• _Your tasks_:
- a) Using the text on special forces and the green berets, please explain in one or two sentences why many operators in a self contained team are cross trained in numerous roles.
- b) According to the text on special forces and the green berets, when was the Army's counterinsurgency field manual, FM 3-24, published?

• _Document segment_:
+ + + +

There is no man in America that saw John Wayne’s 1968 movie The Green Beret’s that did not want to wear the beret. There is a certain mystique about special operations, and operators, that captures the imagination of Americans, we venerate heroism, and in the special forces we offer ample opportunities to the operators to make themselves heroic. They take us up on the offer and then some. Many special operators have been on hundreds of missions. The most elite have gone into the gates of hell for strangers and come back with them alive, often at the cost of their own lives.

Many serve in combat gallantly with honor and live with scars. Some of the scars are physical including catastrophic injury, loss of limbs, traumatic brain injury, post traumatic stress. The come home from war physically whole but mentally they are still in the fight. They say that special forces are never out of the fight and that is true. Although they are never out of the fight in battle, the fight back home may be more challenging. When your serving in the armed forces the first thing you learn is that you are part of a team effort, when you go so far as to qualify as a special forces operator you have a self contained team that is capable of operating as a small self contained unit, each operator serving a specific role, many cross trained in numerous roles for redundancy of capability. We think of these men as heroes and treat them as such (as we should) however they are not supermen they are ordinary men doing extraordinary things.
“De Oppresso Liber” the motto of the green beret, traditionally believed to mean “to free from oppression” or “to liberate the oppressed” in abbreviation in English “DOL”. Alongside the CIA, they were the first Americans on the ground in Afghanistan as the first strike back in the Global War on Terror, only one month after 9/11. The green beret’s were used extensively in Afghanistan and they were deeply invested in cultivating trust in the indigenous population’s partner forces, and the people of Afghanistan. In doing so many lived inside villages with the people implementing a COIN (Counterinsurgency) strategy. Discussed in the excerpt below.
A Strategy of Tactics: Population – centric COIN And the Army
By Gian P. Gentile December 29, 2009
https://www.army.mil/article/32362/a_strategy_of_tactics_population_centric_coin_and_the_army

De Oppresso Liber
To Liberate the Opressed
“Population-centric counterinsurgency (COIN) has become the American Army’s new way of war. The principles and ideas that emerged out of the Army’s counterinsurgency field manual (FM), FM 3-24, published in late 2006, have become transcendent.
The field manual has moved beyond simple Army doctrine for countering insurgencies to become the defining characteristic of the Army’s new way of war.

+ + + +

• _Source material_:
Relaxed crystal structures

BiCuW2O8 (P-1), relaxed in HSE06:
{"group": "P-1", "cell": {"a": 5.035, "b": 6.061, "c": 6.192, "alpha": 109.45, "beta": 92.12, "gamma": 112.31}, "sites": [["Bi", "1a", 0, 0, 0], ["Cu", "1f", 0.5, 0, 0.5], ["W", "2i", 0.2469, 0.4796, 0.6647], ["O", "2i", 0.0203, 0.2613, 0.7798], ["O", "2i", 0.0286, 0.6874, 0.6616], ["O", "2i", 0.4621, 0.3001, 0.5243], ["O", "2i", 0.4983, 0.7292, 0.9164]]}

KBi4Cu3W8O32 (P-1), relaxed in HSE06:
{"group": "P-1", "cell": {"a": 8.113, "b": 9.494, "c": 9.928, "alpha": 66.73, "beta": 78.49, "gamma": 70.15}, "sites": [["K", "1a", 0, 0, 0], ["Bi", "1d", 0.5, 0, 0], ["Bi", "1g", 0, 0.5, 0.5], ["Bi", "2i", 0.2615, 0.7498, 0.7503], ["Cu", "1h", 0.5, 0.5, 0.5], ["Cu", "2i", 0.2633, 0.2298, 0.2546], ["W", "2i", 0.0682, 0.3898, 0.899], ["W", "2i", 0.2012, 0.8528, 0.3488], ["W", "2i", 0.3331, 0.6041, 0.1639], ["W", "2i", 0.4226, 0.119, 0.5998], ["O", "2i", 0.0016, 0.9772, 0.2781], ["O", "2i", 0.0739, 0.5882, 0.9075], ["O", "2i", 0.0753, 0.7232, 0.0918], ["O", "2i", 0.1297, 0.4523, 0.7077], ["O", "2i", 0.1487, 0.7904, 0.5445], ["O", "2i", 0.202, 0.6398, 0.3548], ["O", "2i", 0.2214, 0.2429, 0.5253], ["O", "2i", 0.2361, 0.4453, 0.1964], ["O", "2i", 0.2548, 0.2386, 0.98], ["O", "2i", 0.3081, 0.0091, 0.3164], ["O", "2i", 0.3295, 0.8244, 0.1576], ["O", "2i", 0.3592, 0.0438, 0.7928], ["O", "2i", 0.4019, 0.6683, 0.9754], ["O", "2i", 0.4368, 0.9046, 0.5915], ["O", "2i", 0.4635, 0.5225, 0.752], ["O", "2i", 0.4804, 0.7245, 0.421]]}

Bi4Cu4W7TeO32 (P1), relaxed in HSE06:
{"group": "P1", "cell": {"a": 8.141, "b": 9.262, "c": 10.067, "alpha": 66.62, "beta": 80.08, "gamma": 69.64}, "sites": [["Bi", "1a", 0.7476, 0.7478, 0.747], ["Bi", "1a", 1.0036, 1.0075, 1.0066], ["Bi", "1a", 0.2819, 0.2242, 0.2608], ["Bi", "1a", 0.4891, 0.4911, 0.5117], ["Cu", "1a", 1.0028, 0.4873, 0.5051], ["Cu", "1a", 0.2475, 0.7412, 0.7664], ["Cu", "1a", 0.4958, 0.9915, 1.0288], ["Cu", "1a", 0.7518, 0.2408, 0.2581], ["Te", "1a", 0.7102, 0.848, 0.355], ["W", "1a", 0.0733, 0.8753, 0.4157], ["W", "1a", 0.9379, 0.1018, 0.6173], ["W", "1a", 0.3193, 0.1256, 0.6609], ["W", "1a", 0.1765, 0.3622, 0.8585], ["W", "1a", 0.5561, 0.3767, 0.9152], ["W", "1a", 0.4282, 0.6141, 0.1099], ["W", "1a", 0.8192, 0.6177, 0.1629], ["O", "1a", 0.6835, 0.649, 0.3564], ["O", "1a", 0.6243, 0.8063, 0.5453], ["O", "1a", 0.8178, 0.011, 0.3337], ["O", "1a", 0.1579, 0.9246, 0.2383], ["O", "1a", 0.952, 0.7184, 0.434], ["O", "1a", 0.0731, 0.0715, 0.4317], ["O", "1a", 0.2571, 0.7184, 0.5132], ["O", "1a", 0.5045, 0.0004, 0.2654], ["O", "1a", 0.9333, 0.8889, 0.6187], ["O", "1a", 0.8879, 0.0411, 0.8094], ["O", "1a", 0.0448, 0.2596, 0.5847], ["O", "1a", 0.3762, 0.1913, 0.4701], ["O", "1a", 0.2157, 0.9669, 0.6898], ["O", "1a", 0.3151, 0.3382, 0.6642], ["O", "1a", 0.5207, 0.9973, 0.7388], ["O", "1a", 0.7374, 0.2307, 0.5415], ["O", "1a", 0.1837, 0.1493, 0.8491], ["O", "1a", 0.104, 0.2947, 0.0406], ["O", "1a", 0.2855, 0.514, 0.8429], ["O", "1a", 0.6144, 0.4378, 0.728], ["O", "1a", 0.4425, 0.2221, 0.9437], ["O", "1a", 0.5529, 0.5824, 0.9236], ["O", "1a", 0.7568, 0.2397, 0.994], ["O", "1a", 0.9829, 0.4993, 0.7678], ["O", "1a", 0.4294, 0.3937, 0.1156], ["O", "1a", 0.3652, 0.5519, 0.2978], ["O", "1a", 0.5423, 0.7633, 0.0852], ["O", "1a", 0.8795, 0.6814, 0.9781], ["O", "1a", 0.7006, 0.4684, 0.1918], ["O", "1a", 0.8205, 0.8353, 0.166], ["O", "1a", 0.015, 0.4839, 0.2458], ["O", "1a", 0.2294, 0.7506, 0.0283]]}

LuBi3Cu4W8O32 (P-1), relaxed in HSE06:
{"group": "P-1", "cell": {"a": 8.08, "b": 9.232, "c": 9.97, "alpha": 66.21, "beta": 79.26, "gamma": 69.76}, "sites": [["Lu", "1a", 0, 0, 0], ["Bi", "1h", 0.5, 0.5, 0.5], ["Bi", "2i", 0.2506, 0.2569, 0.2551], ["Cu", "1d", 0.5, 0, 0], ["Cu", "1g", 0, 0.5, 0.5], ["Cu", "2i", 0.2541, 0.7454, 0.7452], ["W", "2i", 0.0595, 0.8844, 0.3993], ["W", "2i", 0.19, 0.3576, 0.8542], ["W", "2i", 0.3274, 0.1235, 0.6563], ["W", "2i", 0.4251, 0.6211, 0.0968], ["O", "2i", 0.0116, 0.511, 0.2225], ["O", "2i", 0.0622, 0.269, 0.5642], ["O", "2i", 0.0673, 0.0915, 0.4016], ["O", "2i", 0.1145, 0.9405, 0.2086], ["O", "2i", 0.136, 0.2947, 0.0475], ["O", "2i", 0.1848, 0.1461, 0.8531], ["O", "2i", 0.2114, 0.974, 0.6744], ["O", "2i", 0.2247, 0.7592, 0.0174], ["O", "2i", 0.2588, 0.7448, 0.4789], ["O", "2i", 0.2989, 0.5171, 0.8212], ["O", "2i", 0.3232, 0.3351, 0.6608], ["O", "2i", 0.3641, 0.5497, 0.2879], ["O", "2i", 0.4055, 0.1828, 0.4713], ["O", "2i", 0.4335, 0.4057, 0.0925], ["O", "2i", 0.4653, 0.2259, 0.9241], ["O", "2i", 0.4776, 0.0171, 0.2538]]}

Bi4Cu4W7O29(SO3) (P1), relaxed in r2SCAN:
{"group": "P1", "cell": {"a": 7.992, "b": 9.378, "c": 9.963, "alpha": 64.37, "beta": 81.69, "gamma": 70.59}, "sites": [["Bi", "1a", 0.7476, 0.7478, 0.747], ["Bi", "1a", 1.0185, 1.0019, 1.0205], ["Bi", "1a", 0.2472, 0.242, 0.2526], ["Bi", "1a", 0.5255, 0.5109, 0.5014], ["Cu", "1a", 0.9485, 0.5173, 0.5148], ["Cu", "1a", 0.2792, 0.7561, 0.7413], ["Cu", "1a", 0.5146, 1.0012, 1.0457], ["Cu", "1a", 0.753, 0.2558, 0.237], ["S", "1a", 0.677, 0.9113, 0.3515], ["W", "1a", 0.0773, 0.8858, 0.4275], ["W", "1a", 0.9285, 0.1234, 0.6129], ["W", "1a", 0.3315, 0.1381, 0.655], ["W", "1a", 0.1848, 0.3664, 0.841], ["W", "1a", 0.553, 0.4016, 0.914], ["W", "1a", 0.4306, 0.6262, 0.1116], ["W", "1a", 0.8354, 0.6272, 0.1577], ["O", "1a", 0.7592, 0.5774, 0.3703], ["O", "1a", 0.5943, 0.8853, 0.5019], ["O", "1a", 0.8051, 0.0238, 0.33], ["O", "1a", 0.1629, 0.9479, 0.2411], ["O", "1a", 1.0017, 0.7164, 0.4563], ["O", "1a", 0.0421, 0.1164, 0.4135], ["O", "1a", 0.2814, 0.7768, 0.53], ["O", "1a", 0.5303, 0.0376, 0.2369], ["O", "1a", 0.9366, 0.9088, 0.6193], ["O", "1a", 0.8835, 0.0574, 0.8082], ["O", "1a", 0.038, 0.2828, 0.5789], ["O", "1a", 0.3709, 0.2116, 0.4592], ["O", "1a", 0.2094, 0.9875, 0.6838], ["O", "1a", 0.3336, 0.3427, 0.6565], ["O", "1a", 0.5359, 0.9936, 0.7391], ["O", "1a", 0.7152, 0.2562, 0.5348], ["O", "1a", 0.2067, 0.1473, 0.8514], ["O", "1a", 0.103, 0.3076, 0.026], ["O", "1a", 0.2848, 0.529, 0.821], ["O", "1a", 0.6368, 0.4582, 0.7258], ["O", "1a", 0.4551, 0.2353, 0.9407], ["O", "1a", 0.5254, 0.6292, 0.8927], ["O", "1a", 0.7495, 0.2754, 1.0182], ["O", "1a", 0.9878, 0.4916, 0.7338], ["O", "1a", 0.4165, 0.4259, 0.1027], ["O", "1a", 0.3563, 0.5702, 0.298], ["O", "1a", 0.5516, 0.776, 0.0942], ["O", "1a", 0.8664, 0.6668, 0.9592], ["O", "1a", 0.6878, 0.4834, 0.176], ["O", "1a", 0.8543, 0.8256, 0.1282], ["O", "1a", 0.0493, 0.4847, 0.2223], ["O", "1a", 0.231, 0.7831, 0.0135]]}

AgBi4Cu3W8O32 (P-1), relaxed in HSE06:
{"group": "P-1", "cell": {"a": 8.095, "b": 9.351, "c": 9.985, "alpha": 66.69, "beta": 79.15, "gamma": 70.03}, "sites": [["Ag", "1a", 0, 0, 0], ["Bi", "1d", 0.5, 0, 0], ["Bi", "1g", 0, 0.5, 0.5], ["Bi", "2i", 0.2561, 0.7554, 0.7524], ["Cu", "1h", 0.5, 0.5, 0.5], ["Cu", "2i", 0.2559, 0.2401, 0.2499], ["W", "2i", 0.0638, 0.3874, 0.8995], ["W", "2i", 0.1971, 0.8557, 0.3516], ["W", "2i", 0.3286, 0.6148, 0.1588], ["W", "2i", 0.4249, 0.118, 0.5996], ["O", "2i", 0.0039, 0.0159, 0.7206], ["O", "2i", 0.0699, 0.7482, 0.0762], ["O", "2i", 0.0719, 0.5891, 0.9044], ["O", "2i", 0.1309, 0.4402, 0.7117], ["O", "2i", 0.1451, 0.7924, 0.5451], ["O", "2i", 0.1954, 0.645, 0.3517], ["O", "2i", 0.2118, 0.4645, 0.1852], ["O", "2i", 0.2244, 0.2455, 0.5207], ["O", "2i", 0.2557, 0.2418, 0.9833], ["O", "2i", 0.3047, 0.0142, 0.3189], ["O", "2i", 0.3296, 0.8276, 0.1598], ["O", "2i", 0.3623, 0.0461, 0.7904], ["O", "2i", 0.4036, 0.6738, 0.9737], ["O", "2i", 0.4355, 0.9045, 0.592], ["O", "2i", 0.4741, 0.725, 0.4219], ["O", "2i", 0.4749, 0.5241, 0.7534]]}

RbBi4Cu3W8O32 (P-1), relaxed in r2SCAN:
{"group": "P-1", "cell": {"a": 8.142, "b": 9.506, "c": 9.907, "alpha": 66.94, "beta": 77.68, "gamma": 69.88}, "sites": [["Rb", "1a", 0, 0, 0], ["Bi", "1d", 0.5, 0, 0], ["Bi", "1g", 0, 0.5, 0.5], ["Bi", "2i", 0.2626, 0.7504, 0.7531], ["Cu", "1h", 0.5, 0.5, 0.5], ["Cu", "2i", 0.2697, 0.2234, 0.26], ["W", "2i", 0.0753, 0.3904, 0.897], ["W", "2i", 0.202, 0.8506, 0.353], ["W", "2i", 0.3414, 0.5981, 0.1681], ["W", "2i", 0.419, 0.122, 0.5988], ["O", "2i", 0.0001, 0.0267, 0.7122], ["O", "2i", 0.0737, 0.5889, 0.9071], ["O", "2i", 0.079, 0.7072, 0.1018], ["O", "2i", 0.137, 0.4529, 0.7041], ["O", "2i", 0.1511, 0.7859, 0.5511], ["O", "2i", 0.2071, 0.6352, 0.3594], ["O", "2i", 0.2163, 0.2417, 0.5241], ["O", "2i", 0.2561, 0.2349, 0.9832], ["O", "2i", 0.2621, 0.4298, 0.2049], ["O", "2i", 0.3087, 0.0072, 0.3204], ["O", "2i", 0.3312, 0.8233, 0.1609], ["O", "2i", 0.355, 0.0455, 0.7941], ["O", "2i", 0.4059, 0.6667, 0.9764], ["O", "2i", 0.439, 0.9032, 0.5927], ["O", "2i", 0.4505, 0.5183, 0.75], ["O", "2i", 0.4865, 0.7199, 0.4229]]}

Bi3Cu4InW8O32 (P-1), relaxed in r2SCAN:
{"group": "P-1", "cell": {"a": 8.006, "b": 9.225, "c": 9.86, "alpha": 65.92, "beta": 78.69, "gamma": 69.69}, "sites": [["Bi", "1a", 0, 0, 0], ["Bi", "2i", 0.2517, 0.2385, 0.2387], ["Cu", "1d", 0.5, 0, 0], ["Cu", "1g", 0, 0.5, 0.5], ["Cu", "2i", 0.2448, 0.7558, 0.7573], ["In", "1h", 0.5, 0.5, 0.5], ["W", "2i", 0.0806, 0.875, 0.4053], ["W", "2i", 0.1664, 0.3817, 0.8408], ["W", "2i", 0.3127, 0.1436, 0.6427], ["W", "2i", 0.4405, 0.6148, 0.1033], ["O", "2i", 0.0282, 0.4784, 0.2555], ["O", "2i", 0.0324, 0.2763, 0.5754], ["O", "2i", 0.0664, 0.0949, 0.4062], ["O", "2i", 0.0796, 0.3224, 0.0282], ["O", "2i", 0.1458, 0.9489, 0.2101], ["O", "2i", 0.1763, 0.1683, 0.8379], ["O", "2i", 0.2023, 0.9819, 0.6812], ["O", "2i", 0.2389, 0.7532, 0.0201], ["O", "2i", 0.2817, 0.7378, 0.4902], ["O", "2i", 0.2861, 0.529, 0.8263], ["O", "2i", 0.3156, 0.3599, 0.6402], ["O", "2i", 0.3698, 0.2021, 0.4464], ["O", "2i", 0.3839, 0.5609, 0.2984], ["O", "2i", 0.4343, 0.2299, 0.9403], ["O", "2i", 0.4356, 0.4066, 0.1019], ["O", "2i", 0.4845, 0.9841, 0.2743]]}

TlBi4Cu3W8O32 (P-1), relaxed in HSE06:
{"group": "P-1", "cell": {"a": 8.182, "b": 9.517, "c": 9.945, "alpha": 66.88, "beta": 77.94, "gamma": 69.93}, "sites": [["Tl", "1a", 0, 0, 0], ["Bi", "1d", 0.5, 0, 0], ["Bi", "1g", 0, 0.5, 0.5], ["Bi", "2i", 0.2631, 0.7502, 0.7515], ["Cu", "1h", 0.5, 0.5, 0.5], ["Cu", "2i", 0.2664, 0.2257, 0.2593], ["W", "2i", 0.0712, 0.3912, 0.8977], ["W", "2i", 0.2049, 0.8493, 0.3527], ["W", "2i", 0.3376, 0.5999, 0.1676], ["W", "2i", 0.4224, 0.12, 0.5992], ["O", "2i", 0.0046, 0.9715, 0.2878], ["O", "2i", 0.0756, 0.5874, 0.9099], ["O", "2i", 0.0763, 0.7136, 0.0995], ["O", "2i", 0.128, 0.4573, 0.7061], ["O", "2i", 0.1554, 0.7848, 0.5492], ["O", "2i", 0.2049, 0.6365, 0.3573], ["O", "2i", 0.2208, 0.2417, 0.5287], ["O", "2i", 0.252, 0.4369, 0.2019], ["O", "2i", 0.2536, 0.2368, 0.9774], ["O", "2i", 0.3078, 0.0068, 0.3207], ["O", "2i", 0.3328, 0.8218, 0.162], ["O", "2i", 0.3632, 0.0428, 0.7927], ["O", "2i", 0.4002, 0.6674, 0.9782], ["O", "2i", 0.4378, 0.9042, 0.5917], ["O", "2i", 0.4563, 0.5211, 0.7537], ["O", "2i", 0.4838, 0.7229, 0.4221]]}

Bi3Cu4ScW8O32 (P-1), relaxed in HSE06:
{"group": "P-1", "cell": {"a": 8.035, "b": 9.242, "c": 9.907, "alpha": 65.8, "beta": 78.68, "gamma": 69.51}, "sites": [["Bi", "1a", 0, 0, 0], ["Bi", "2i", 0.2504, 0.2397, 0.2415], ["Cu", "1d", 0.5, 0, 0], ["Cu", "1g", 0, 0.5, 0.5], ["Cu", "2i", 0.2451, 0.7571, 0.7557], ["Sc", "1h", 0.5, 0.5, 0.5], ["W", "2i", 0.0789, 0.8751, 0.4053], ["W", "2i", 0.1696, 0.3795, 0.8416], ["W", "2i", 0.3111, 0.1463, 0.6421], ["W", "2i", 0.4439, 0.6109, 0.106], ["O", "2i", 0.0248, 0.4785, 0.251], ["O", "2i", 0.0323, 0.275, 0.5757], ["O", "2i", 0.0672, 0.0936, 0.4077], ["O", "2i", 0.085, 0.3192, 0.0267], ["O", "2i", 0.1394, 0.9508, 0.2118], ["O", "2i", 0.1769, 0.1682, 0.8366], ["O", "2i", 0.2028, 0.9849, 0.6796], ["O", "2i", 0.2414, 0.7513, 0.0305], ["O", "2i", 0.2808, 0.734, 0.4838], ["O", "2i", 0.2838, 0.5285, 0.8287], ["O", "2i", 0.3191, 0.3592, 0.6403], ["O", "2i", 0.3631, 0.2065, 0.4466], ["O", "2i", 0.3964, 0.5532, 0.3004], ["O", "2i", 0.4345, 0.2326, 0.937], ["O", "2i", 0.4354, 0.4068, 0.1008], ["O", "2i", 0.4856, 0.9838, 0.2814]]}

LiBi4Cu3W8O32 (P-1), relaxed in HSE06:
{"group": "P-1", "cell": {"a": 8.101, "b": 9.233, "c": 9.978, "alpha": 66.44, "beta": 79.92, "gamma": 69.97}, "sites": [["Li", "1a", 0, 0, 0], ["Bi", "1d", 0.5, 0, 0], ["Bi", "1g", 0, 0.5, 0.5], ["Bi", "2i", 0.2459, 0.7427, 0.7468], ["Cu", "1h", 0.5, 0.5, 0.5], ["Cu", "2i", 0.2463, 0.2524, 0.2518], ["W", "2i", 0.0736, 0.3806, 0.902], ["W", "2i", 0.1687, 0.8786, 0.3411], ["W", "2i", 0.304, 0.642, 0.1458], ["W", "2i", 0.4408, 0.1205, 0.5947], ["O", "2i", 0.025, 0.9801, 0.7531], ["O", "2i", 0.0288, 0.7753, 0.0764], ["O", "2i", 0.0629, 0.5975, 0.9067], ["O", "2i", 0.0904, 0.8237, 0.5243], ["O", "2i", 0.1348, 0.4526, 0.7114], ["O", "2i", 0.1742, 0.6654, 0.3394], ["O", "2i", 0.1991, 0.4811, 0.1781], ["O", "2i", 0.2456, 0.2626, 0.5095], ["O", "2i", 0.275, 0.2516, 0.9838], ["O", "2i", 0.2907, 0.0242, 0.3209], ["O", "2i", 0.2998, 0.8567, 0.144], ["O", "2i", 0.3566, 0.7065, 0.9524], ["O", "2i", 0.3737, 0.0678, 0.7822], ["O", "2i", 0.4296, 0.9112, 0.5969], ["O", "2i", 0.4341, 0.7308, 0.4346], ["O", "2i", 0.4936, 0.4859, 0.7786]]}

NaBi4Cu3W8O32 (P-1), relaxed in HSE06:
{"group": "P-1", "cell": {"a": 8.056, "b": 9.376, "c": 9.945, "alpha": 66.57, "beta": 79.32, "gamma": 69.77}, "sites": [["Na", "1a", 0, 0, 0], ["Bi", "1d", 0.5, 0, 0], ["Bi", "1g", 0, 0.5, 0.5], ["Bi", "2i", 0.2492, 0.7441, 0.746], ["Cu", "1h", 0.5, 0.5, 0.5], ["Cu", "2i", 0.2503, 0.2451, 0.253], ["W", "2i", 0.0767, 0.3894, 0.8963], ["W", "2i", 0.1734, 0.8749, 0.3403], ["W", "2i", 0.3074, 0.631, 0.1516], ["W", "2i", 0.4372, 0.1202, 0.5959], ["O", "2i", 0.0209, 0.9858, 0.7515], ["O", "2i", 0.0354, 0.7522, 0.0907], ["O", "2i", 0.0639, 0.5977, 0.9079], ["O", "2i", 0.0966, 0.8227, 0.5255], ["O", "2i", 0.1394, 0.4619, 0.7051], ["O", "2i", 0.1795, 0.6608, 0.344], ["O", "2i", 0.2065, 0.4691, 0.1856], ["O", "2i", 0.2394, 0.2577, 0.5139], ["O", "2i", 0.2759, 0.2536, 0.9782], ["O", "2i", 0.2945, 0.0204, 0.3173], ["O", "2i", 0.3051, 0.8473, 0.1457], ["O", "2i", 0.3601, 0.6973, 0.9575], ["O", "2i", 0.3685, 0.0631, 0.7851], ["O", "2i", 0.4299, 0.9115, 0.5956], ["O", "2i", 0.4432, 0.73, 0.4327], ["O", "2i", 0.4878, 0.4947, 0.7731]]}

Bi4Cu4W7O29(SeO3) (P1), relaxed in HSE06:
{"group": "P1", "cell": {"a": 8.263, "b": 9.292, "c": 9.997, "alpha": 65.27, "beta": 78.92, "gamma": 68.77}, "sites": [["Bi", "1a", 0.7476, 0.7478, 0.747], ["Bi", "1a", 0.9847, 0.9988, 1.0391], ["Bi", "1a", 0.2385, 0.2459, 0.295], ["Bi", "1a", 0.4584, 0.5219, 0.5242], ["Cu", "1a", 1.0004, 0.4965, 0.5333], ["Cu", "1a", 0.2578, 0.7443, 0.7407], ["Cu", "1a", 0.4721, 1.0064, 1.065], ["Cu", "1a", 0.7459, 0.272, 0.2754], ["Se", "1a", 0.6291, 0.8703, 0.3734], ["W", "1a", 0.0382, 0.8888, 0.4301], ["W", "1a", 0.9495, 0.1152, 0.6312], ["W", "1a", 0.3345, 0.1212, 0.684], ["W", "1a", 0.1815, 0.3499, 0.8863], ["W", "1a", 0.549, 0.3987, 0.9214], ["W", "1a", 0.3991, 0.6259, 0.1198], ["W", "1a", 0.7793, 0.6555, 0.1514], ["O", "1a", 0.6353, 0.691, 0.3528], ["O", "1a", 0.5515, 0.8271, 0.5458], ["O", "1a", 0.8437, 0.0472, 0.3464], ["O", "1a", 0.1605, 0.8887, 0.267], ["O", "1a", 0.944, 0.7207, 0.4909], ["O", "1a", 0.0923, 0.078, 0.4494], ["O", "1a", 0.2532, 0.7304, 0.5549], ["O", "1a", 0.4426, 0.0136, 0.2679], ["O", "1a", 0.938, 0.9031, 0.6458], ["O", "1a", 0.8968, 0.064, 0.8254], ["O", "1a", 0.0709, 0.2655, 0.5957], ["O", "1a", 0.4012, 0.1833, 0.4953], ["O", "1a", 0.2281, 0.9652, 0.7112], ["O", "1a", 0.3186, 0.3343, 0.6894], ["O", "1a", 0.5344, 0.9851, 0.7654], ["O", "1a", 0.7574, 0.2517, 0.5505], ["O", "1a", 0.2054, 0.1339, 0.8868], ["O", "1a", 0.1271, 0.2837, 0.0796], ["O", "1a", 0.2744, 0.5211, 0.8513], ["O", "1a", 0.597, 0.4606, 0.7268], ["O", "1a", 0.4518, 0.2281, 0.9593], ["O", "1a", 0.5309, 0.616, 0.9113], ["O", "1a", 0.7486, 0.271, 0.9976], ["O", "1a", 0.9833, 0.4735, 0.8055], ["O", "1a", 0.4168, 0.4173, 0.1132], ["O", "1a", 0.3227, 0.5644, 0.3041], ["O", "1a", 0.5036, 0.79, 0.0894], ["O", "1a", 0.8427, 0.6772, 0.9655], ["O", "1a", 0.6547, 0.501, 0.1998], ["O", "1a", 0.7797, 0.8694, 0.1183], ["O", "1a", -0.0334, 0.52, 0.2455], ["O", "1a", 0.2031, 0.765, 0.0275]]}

+ + + +

• _Responses_:
- a) Many operators are cross trained to give the team redundancy of capability. The team works as a small self contained unit in which each operator serves a specific role.

- b) Late 2006.